4 of 247 comments (clear)

  1. Re:No Way! by cduffy · · Score: 2, Insightful

    This will become quite the event in data warehouse circles I bet, because the cost of 'being in the cloud' just doubled; it's not enough to buy storage from one provider. The "always there" quality that's supposedly the benefit of cloud storage is a facade.

    You can buy from one provider -- every major cloud provider has multiple availability zones. But yes, lots of people buy in only one zone because it's cheaper, and then suffer for that mistake -- in situations just like this.

  2. Re:Emergency Plan by MariusBoo · · Score: 3, Insightful

    Actually in the case of EC2 the smart thing would have been to have your instances spread over different availability zones...

  3. Re:No Way! by Synn · · Score: 2, Insightful

    "Back on topic, I just don't see all these day-long outages that apparenty seem to happen all the time in companies that haven't moved their servers to The Cloud(tm)."

    You must not get out much. Atlantic.net I had a 11 hour outage due to the staff not understanding how to update a Cisco router. Then a 4 hour outage when they screwed up billing and shut down our service with no warning. Then there was that time they didn't like our DNS traffic and shut down DNS with no warning or notice. That was a fun hour or so of me trying to figure out why our applications were having issues.

    So.. we go to replace them and one of the places we visit(that was highly recommended), first words outta their mouth was "So I'm sure you heard about that 6 hour outage we had xxx back. Here's what we've done to make sure it doesn't happen again..."
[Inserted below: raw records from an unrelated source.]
Computed values

Sr3Hf2O7 (Ccce) was studied in r2SCAN meta-GGA, where its density ρ equals 6.96 g/cm^3, its E_hull (compound itself excluded from the hull) equals 11 meV/atom and its cohesive energy (E_coh) equals 6.69 eV/atom.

Crystal & Symmetry & System & Method & Remark & Heat of formation [eV per atom] & experiment \\
\hline
La$_4$Y$_2$O$_9$ & R3, no. 146 & - & r2SCAN meta-GGA & doubtful: it includes the strain energy of another functional's geometry & -3.7 & - \\
In4SSeTe4 & C2/m, no. 12 & - & SevenNet-l3i5 (machine-learned potential) & doubtful: it includes the strain energy of another functional's geometry & -0.3 & - \\
HfPtSe$_4$ & P2/m, no. 10 & - & DFT (PBE) & doubtful: it includes the strain energy of another functional's geometry & -0.8 & - \\
rock-salt vanadium nitride & Fm$\bar{3}$m, no. 225 & - & SevenNet-l3i5 (machine-learned potential) & - & -1.0 & formation enthalpy = -217 kJ/mol, or -1.12 eV/atom (cubic) \\
aluminum tantalate & P$\bar{4}$m2, no. 115 & - & DFT (PBEsol) & - & -2.8 & - \\
NaLiLa$_2$Se$_4$ & P4/mmm, no. 123 & - & DFT-LDA & doubtful: it includes the strain energy of another functional's geometry & -1.6 & - \\
NiCu$_2$ & Immm, no. 71 & - & DFT (PBEsol) & - & 0.0 & - \\
Zn$_2$SeTe & Pm, no. 6 & 56% unlike-species pairs, Pm ordering & DFT (PBEsol) & - & -0.5 & - \\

compound, symmetry, case, expt., functional, remark, result
vanadyl molybdate (VMoO5), -, "two-dimensional structure, uniaxial strain of +2% in the sheet plane, transverse to the shortest primitive vector, no Poisson relaxation", -, DFT-PBEsol, doubtful, net magnetic moment μ 0.1 μ_B/atom
Sr2ZrRuO6, I4/m, "-4.5% biaxial strain parallel to (001), zero out-of-plane strain", -, DFT-PBEsol, -, DOS spin polarization near E_F -86.31 %; highest spin moment of any atom 1.361 μB; elastic strain energy 72.05 meV/atom; average in-plane stress (tensile positive) -21.53 GPa
wurtzite AlN, P63mc, on the lattice of GaN, "unstrained AlN (adamantine, P63mc): band gap = 6.2 eV (300 K)", RPBE, -, calculated direct band gap 3.168 eV
ordered Mg0.5Hg0.5S, R3m, +3% isotropic strain within the (0001) plane, -, GW (G₀W₀@PBE), -, calculated band-gap energy 1.3 eV
YAlO3, Pnma, -, "density = 5.35 g/cm³ (perovskite, from unit-cell volume), a = 3.68 Å (perovskite, pseudocubic one-formula cell, on the paper's own axes)", DFT-PBE, -, density 5.215 g/cm^3; average distance from each atom to its closest neighbor 1.989 Å; lattice parameter a 5.383 Å; cell parameter along the b axis 7.438 Å; lattice parameter c 5.213 Å; minimum distance from Al to any other atom 1.920 Å
Tl2MnCoBr6, P-3m1, -, -, DFT-PBE, doubtful, DOS spin polarization near E_F -61.67 %
MgGeZnO3, P3m1, -, -, DFT-PBEsol, without LO-TO splitting, highest Γ-point phonon frequency 565 cm-1
wurtzite mercury telluride, P6_3mc, keeping the CdTe lattice, unstrained HgTe (F-43m): bulk modulus = 42.3 GPa, PET-OMat-S (machine-learned potential), -, bulk modulus B_0 33 GPa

Computed values

Mg3ZrCu4 (space group Im-3m) was studied in PET-OMat-S (machine-learned potential) (remark: without LO-TO splitting), where its top zone-centre optical mode equals 262 cm^-1.
Within PET-MAD-S 1.6 (machine-learned potential), tetragonal CuNb$_2$Sb$_3$ (space group #115) (uniaxially strained by +1.5% along [001]) (remark: without LO-TO splitting) is found to have a top zone-centre optical mode of 206 cm^-1.
tetragonal Ag$_2$AuIn (space group #123) was studied in HISS (remark: without LO-TO splitting), where its top zone-centre optical mode equals 147 cm^-1.
Within r²SCAN, orthorhombic Be$_2$C$_3$ (space group #58) (uniaxially strained by +1.2% along [010]) (remark: without LO-TO splitting) is found to have a top zone-centre optical mode of 1873 cm^-1.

[MS2] tetragonal Cd2SeS (P-4m2), V(Se)× (site 2 of 2), 24-atom simulation cell: theoretical energy gap between occupied and unoccupied states = 1.139 eV
[WC] orthorhombic W2MoSi6 (C222): theoretical energy gap between occupied and unoccupied states = 0.000 eV
[PBE] Sn2PbSeTe2 (P3m1), neutral Pb-on-Sn antisite (next to 6 Te), 24-atom cell: theoretical energy gap between occupied and unoccupied states = 0.102 eV
[PBE+D3(BJ)] tetragonal In3P2As (I-4m2): theoretical energy gap between occupied and unoccupied states = 0.098 eV
[PBE] monoclinic SnGeTe2 (Pm), Te(Ge)× (site 1 of 2), 24-atom simulation cell: theoretical energy gap between occupied and unoccupied states = 0.000 eV
[r²SCAN] CoCO3 (R-3c), neutral O vacancy, 40-atom cell: theoretical energy gap between occupied and unoccupied states = 1.367 eV
[AM05] trigonal InGaN2 (P3m1): theoretical energy gap between occupied and unoccupied states = 0.181 eV
[GFN1-xTB (tight binding)] rhombohedral GeSi3 (R3m), Ga(Ge), on 1 of 7 sublattice sites: theoretical energy gap between occupied and unoccupied states = 0.000 eV
[PBE+D4] monoclinic In4GaP3As2 (Cm), P(As)× (site 2 of 2), 30-atom simulation cell: theoretical energy gap between occupied and unoccupied states = 0.075 eV
[r²SCAN+D3(BJ)] trigonal WMoS3Te (P3m1), In(W), on 1 of 4 sublattice sites: theoretical energy gap between occupied and unoccupied states = 0.000 eV
[PW91] trigonal Sn2Ge5Si (P3m1): theoretical energy gap between occupied and unoccupied states = 0.000 eV
[PBE+D4] cubic Cu2O (Pn-3m), F(O), on 1 of 8 sublattice sites: theoretical energy gap between occupied and unoccupied states = 0.000 eV
[PBEsol] orthorhombic Cs2PbO3 (Cmcm), N(O) (3-fold site), 16.7% N substitution: theoretical energy gap between occupied and unoccupied states = 0.000 eV
[PBEsol] SnCSi14 (P-42m): theoretical energy gap between occupied and unoccupied states = 0.033 eV
[rev-vdW-DF2] trigonal GeSb4Te7, P(Te) (site 3 of 4), on 1 of 21 sublattice sites: theoretical energy gap between occupied and unoccupied states = 0.000 eV
[r²SCANh] trigonal SiSn (P3m1), V(Si)× (site 2 of 3), 24-atom simulation cell (remark: doubtful: the step to a band edge, which was taken from another method's bands, may not hold here): theoretical energy gap between occupied and unoccupied states = 0.000 eV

First-principles data

crystal & symmetry & system & method & result \\
\hline
GeSi2N4 & P21/m & +1% biaxial strain in the (010) plane & DFT-PBEsol & maximum first-shell Si–neighbour separation r_max 1.758 Å \\
monoclinic PbSi₃C₂Ge₂ & No. 8 & (001) biaxial strain, ε = +0.5% & DFT-PBEsol & maximum first-shell Si–neighbour separation r_max 1.954 Å; lattice strain perpendicular to the (001) planes -0.310 % \\
orthorhombic Sn₂PbSi & No. 25 & (001) biaxial strain, ε = +0.75% & DFT-PBE & maximum first-shell Si–neighbour separation r_max 2.761 Å; lattice strain perpendicular to the (001) planes -0.748 % \\
monoclinic ordered Sn₀.₂₅Si₁.₂₅Ge₀.₅C & No. 8 & (010) biaxial strain, ε = +1.5% & DFT (r2SCAN) & maximum first-shell Si–neighbour separation r_max 2.292 Å; lattice strain perpendicular to the (010) planes -0.863 % \\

compound  symmetry  functional  average volume per atom [Å3/atom]
Ho2CuO4  Cmce  r2SCAN  12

First-principles data

| compound | symmetry | system | theory | remark | top zone-centre optical mode [cm⁻¹] | measured |
|---|---|---|---|---|---|---|
| CaAlF$_6$ | Fm$\bar{3}$m, cubic | uniaxially strained by +0.75% along [111] | vdW-DF-cx | without LO-TO splitting | 586 | - |
| wolframite-type InVO$_4$ | P2/c, monoclinic | (001) plane strained biaxially by -1.5% | r²SCAN | without LO-TO splitting | 846 | unstrained InVO4 (Cmcm): highest zone-centre phonon = 918 cm⁻¹ (Raman) |
| ordered Sn$_{2.5}$Ge$_{0.5}$C$_2$ | I$\bar{4}$m2, tetragonal | - | r²SCAN | without LO-TO splitting | 595 | - |
| NaBTiO$_4$ | I$\bar{4}$, tetragonal | - | HSE06 | without LO-TO splitting | 1000 | - |
| Ga$_2$AlP$_2$Bi | Imm2, orthorhombic | - | MACE-MPA-0 (machine-learned potential) | without LO-TO splitting | 396 | - |
| GeP | R3m | - | rVV10 | without LO-TO splitting | 355 | GeP (C2/m): highest zone-centre phonon = 375 cm⁻¹ (single crystal, polarised Raman) |
| AuIn | Pm-3m | - | PBEsol | without LO-TO splitting | 86 | - |
| Sc2Si2Se7 | C2/m | - | PBEsol | without LO-TO splitting | 418 | - |
| Ti3MoN2 | Imma | on the lattice of HfTi3N2 | MACE-MPA-0 (machine-learned potential) | without LO-TO splitting | 516 | - |
| foordite (SnNb$_2$O$_6$) | - | - | PET-OMAD-S (machine-learned potential) | without LO-TO splitting | 858 | - |
| Sb2Se2Te | R3m | - | LDA | without LO-TO splitting | 190 | - |
| pyrite-type SiO$_2$ | - | - | PBEsol | without LO-TO splitting | 806 | SiO2 (P42/mnm): highest zone-centre phonon = 966.2 cm⁻¹ (Raman) |
| GeAs2Te4 | R-3m | +2.4% biaxial strain in the (0001) plane, other dimensions held | r2SCAN+rVV10 | without LO-TO splitting | 189 | - |
| ZrPt$_2$Zn | P4/mmm, tetragonal | - | r²SCAN | without LO-TO splitting | 209 | - |
| YTiIrZn | F$\bar{4}$3m, cubic | - | MACE-MPA-0 (machine-learned potential) | without LO-TO splitting | 192 | - |
| Ba$_2$TaO$_4$ | I4/mmm, tetragonal | at a pressure of 2 GPa | PBEsol | without LO-TO splitting | 576 | - |
| Mg$_2$NiN$_2$ | C2/m, monoclinic | - | PET-MAD-S 1.6 (machine-learned potential) | without LO-TO splitting | 703 | - |
| Pb$_3$GeS$_3$Se | Pmmm, orthorhombic | - | r²SCAN | without LO-TO splitting | 204 | - |
| Ti2RuZn | P4/mmm | -1% uniaxial strain along [001] | PBEsol | without LO-TO splitting | 311 | - |
| chalcopyrite BeSiN2 | I-42d | at 5 GPa | PBEsol | without LO-TO splitting | 899 | - |
| NiSi2 | Fm-3m | +0.75% biaxial strain in the (110) plane | GFN1-xTB (tight binding) | without LO-TO splitting | 196 | - |
| Zr2TiSi6 | C222 | - | PET-OMat-S (machine-learned potential) | without LO-TO splitting | 354 | - |
| Rb$_2$Na$_2$MgZn$_3$As$_4$ | Fmm2, orthorhombic | at a pressure of 1.5 GPa | r²SCAN | without LO-TO splitting | 313 | - |
| AuSnSb2 | Cmmm | - | r²SCAN | without LO-TO splitting | 130 | - |
| B2 KH | - | (001) plane strained biaxially by +1.2% | optPBE-vdW | without LO-TO splitting | 387 | - |
| Pd$_5$Pb$_7$ | I4mm, tetragonal | - | SevenNet-l3i5 (machine-learned potential) | without LO-TO splitting | 160 | - |
| IrBiSe | P2$_1$3, cubic | - | PBEsol | without LO-TO splitting | 216 | - |
| Mn$_2$PtGe | P4/mmm, tetragonal | uniaxially strained by -3.6% along [100] | r²SCAN | doubtful; without LO-TO splitting | 258 | - |
| Cu2CdSnSe3Te | Cm | -1% biaxial strain in the (010) plane | BEEF-vdW | without LO-TO splitting | 205 | - |
| Zr$_2$S | P6$_3$/mmc, hexagonal | - | r²SCAN | without LO-TO splitting | 318 | - |
| half-Heusler ScPtBi | - | - | r²SCAN | without LO-TO splitting | 202 | - |
| L12 Pd$_3$Sn | - | - | rev-vdW-DF2 | without LO-TO splitting | 193 | - |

DFT results

Ni8Nb (100) in I4/mmm, 15.0 Å film by MACE-MPA-0 (machine-learned potential) => E_surf 2.42 J/m^2
BiTa3Cs4O12 in Im-3m by r²SCAN => calculated density 8.490 g cm⁻³, mean NN distance 2.218 Å, a 8.326 Å, average distance between Cs and its 12 nearest neighbours 2.944 Å
BaSn2O3 in C2/c, (110) surface, 10.0 Å film by HISS+SOC => ionization energy 4.55 eV
InPt9Ti2 in P4/mmm, neutral point defect V(Pt) (site 4 of 4), 24-atom cell by HSE12s => density of states within about 0.4 eV of the Fermi energy 0.338 states/eV per atom
LaOAt, Se substituting for O in a sheet, 1 in 8 by r²SCAN => electron affinity (EA) 2.91 eV
α-Ta2C in P-3m1, Rh substituting for Ta, 1 in 18 by r²SCAN+rVV10 => density of states within about 0.4 eV of the Fermi energy 0.308 states/eV per atom
SrScCuTe3 in P21/m, (010) surface, 6.3 Å film by HSE => theoretical smallest direct gap 1.279 eV
Ca3Pd4Bi2 in C2/m, (001) surface, 8.9 Å film by HSEsol+SOC (remark: doubtful: it includes the strain energy of another functional's geometry) => E_surf 0.79 J/m^2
{"formula": "interstitial H near the interface of nitrided SiO2 on the polar faces of 4H-SiC", "case": "4.9 Å into the 4H-SiC from interface 1, the Si face, (0001), of 4H-SiC against nitrided SiO2, bonded to 1 C + 1 Si at charge +1, bonded to 2 Si at charge -1", "xc": "TASK", "remark": "one site in one model; its depth differs with its charge; the same calculation in HSE06 missed its lab check", "transition level above valence band of 4H-SiC (+1/-1) [eV]": 1.64}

DFT results

vdW-DF2 run on VZrGe (No. 139) finished: electronic DOS in a window of about ±0.4 eV centered on the Fermi energy = 0.653 states/eV per atom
Simulation summary

Calculations on Pt2MnSc in #123 with WC yield an electronic DOS in a window of about ±0.2 eV centered on the Fermi energy of 0.419 states/eV per atom, a Fermi velocity averaged over the Fermi surface of 4.177 10⁵ m/s, a spin polarisation near the Fermi level of -85.35 %, a largest local magnetic moment (spin contribution) of 3.466 Bohr magnetons and a M_orb for the most magnetic atomic species of 0.048 Bohr magnetons.

Calculations on Zn2MnSrBaAs2O2 in #107 with r2SCAN meta-GGA yield an electronic DOS in a window of about ±0.2 eV centered on the Fermi energy of 0.058 states/eV per atom, a spin polarisation near the Fermi level of 38.35 % and a largest local magnetic moment (spin contribution) of 4.345 Bohr magnetons.

As measured, NbCo2Al (Fm-3m) at ambient pressure has an ordered moment of 0.67 μB (for Co). With GGA-PBEsol, we obtain for Heusler NbCo2Al in Fm-3m (at 2 GPa) an electronic DOS in a window of about ±0.2 eV centered on the Fermi energy of 0.391 states/eV per atom, a Fermi velocity averaged over the Fermi surface of 2.943 10⁵ m/s and a largest local magnetic moment (spin contribution) of 0.987 Bohr magnetons.

Calculations on Mo2WTaC4 in #156 (+1% (0001) biaxial strain) with GGA-PBEsol yield an electronic DOS in a window of about ±0.2 eV centered on the Fermi energy of 0.340 states/eV per atom, an elastic strain energy of 5.009 meV atom⁻¹ and a mean in-plane stress σ∥ (positive = tensile) of 7.650 GPa.

With r2SCAN meta-GGA, we obtain for rutile-type tantalum(IV) oxide (-3.6% biaxial strain parallel to (110), zero out-of-plane strain) an electronic DOS in a window of about ±0.2 eV centered on the Fermi energy of 0.310 states/eV per atom, an elastic strain energy of 77.89 meV atom⁻¹ and a mean in-plane stress σ∥ (positive = tensile) of -31.92 GPa.

With GGA-PBEsol, we obtain for YHfPt2 in P4/mmm (remark: doubtful) an electronic DOS in a window of about ±0.2 eV centered on the Fermi energy of 0.773 states/eV per atom.

With rMS-RPBEl, we obtain for Nb5Pd2 in I4/mmm an electronic DOS in a window of about ±0.2 eV centered on the Fermi energy of 0.890 states/eV per atom.

Calculations on V2Sc in #191 (+2% (0001) biaxial strain) with WC yield an electronic DOS in a window of about ±0.2 eV centered on the Fermi energy of 1.057 states/eV per atom and a Fermi velocity averaged over the Fermi surface of 2.643 10⁵ m/s.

    Long outages happen. I'm pretty much in the firm belief that if your app can't scale out across large geography automatically the only thing giving you solid uptime is pure luck. Any time someone wants 5 9's with a single data center I just laugh. But setting up your app and data to work that way takes Work.

    Which, btw, would've also prevented outages for companies here. Only 1 zone was affected, EC2 also has zones on the west coast, Ireland and Asia pacific. If you built your app to use those and balanced via ELB, you likely wouldn't be impacted with this outage. But again, that takes $$$. Most companies don't want to spend that and frankly most companies probably don't need to.

  4. Re:No Way! by lgw · · Score: 4, Insightful

    his will become quite the event in data warehouse circles I bet, because the cost of 'being in the cloud' just doubled; it's not enough to buy storage from one provider. The "always there" quality that's supposedly the benefit of cloud storage is a facade.

    The cloud doesn't have to be perfect - it just has to be as good in the eyes of VPs as the contractors they'd otherwise hire to run their internal datacenter. What's the value of an IT guy in the eyes of an MBA? Yeah, this sort of reality check wont phase them at all.

    --
    Socialism: a lie told by totalitarians and believed by fools.